What is value of integral |x|/x?

[vkash]

What is value of integral |x|/x. (x is not equal to zero)
For x>0 this integral became integral of 1 that is equal to x.
for x<0 this integral became integral of -1 that is equal to -x.
for x>0 it is x & for x<0 it is-x so it should mode |x|.

is it correct or incorrect?

NOTE: here |x| means modulus of x.

 

[Dickfore]

Use:
$$\frac{\vert x \vert}{x} = \left\lbrace \begin{array}{ccl} 1&,&x > 0 \\ -1&,&x < 0 \end{array}\right.$$

Then, the primitive function of 1 is x, and of -1 is -x.
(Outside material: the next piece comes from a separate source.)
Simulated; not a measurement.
{"formula": "Cs2SBr6", "space_group": "Fm-3m", "property": "orbital make-up of the electronic states", "method": {"name": "r²SCAN+rVV10, with Löwdin's projections of the states", "program": "our DFT code", "known_error": "In our tests on 61 crystals, our DFT code and VASP agreed within 0.05 eV on a centre and 1 point on a share nine times in ten, but another choice of orbitals often changes a share by 10 to 60% of itself, and typically moves a centre by 0.1 eV, or by 0.3 for an early metal's d and 0.7 for a metal's p."}, "notes": ["Our DFT code projects the states on free atoms' orbitals, made orthogonal by Löwdin's method, and our own script averages over energy, so counts and shares are approximate.", "A shell's centre is the mean energy of the middle 80% of its filled states, over all its element's atoms, and its marks are the means around their 10% and 90% points. Its count includes its share of the bonds, so a formally empty shell has one too.", "Energies are from the valence-band top, and states are counted down to −17 eV. A shell may have gaps between its marks, so its centre is a mean and needn't be a level. Weight in a distant band can pull a mark far out, and the centre too.", "The shares of the highest filled and the lowest empty state are means over any states that are degenerate with them. Those within 0.3 eV can differ, since a flatter band nearby can outweigh that state.", "The rest of the states lies in shells that aren't named, such as most elements' outer s, or in no orbital, as between the atoms. Most metals' empty p shells aren't projected on, so their neighbours' counts and shares take in part of that weight.", "The empty d shell of Cs isn't projected on, so the other atoms' shares take in part of that weight.", "These states are calculated without spin–orbit coupling, which would split Br 4p and Cs 5p.", "The remaining notes are on the crystal's structure and ground state.", "The gap of a halide in r²SCAN+rVV10 is typically 25 to 35% too narrow, by our tests."], "structure": {"cell": {"a": 10.577}, "sites": [["Cs", "8c", 0.25, 0.25, 0.25], ["S", "4a", 0, 0, 0], ["Br", "24e", 0.2375, 0, 0]], "relaxed_in": "r²SCAN+rVV10", "starting_structure": "a calculated one from the Open Quantum Materials Database"}, "values": {"filled_shells": {"Cs 5p": {"electrons_per_atom": 6.0, "centre_eV": -6.38, "lower_mark_eV": -6.5, "upper_mark_eV": -6.1}, "S 3p": {"electrons_per_atom": 3.4, "centre_eV": null, "lower_mark_eV": null, "upper_mark_eV": -4.2}, "Br 4p": {"electrons_per_atom": 5.4, "centre_eV": -1.22, "lower_mark_eV": -3.7, "upper_mark_eV": -0.3}}, "shares_within_0.3_eV_of_the_valence_band_top_percent": {"Br 4p": 96, "the rest": 4}, "shares_within_0.3_eV_of_the_conduction_band_bottom_percent": {"Br 4p": 50, "S 3p": 43, "the rest": 7}, "shares_of_the_highest_filled_state_percent": {"Br 4p": 100}, "shares_of_the_lowest_empty_state_percent": {"Br 4p": 47, "S 3p": 45, "the rest": 8}}, "ground_state": {"method": "r²SCAN+rVV10", "program": "our DFT code", "energy_above_hull_meV_per_atom": 0, "magnetic_order": "none"}, "notes_on_the_results": {"notes": ["Part of S 3p lies far down, among the s bands, which pull its lower mark down to −10.3 eV, and can pull its centre too, which comes out at −5.01 eV, so neither is given as a value.", "The highest energy at which Cs 5p holds most of the states is −6.26 eV, and the next band begins 1.15 eV above that.", "The remaining notes are on the crystal's structure and ground state.", "The crystal's relaxation began in space group I4/m with 9 atoms in the primitive cell, and ended within 0.03 Å of the higher symmetry of space group Fm-3m."]}, "run_times": {"this_property": ["Our DFT code, r²SCAN+rVV10 single point with density of states (9 atoms, 4×4×4 k-mesh, 9×9×9 k-mesh for the density of states): 22 s on 16 vCPUs (Intel Xeon)."]}}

If you look at the conditions where each case holds, and compare it to the definition of $\vert x \vert$, what should you get?

 

[HallsofIvy]

Or draw a graph- horizontal lines. The integral can be interpreted as "area under the graph" and the graph is either one rectangle or two rectangles depending upon where you start and where you end. And the area of a rectangle of height 1 and width x is just x.

If x<0 then
$$\int_0^x\frac{|x|}{x}dx= -x$$
(which is positive, of course, because x<0)
and if x>0 then
$$\int_0^x\frac{|x|}{x}dx= x$$

If a< 0 and 0< b, then
$$\int_a^b\frac{|x|}{x}dx= \int_a^0\frac{|x|}{x}dx+\int_0^b\frac{|x|}{x}dx$$
$$= \int_0^a \frac{|x|}{x}dx+ \int_0^b\frac{|x|}{x}dx= - (-a)+ b= a+ b.$$

(Note that is legal to integrate across x= 0 because the itegral is a "smoothing" operation.)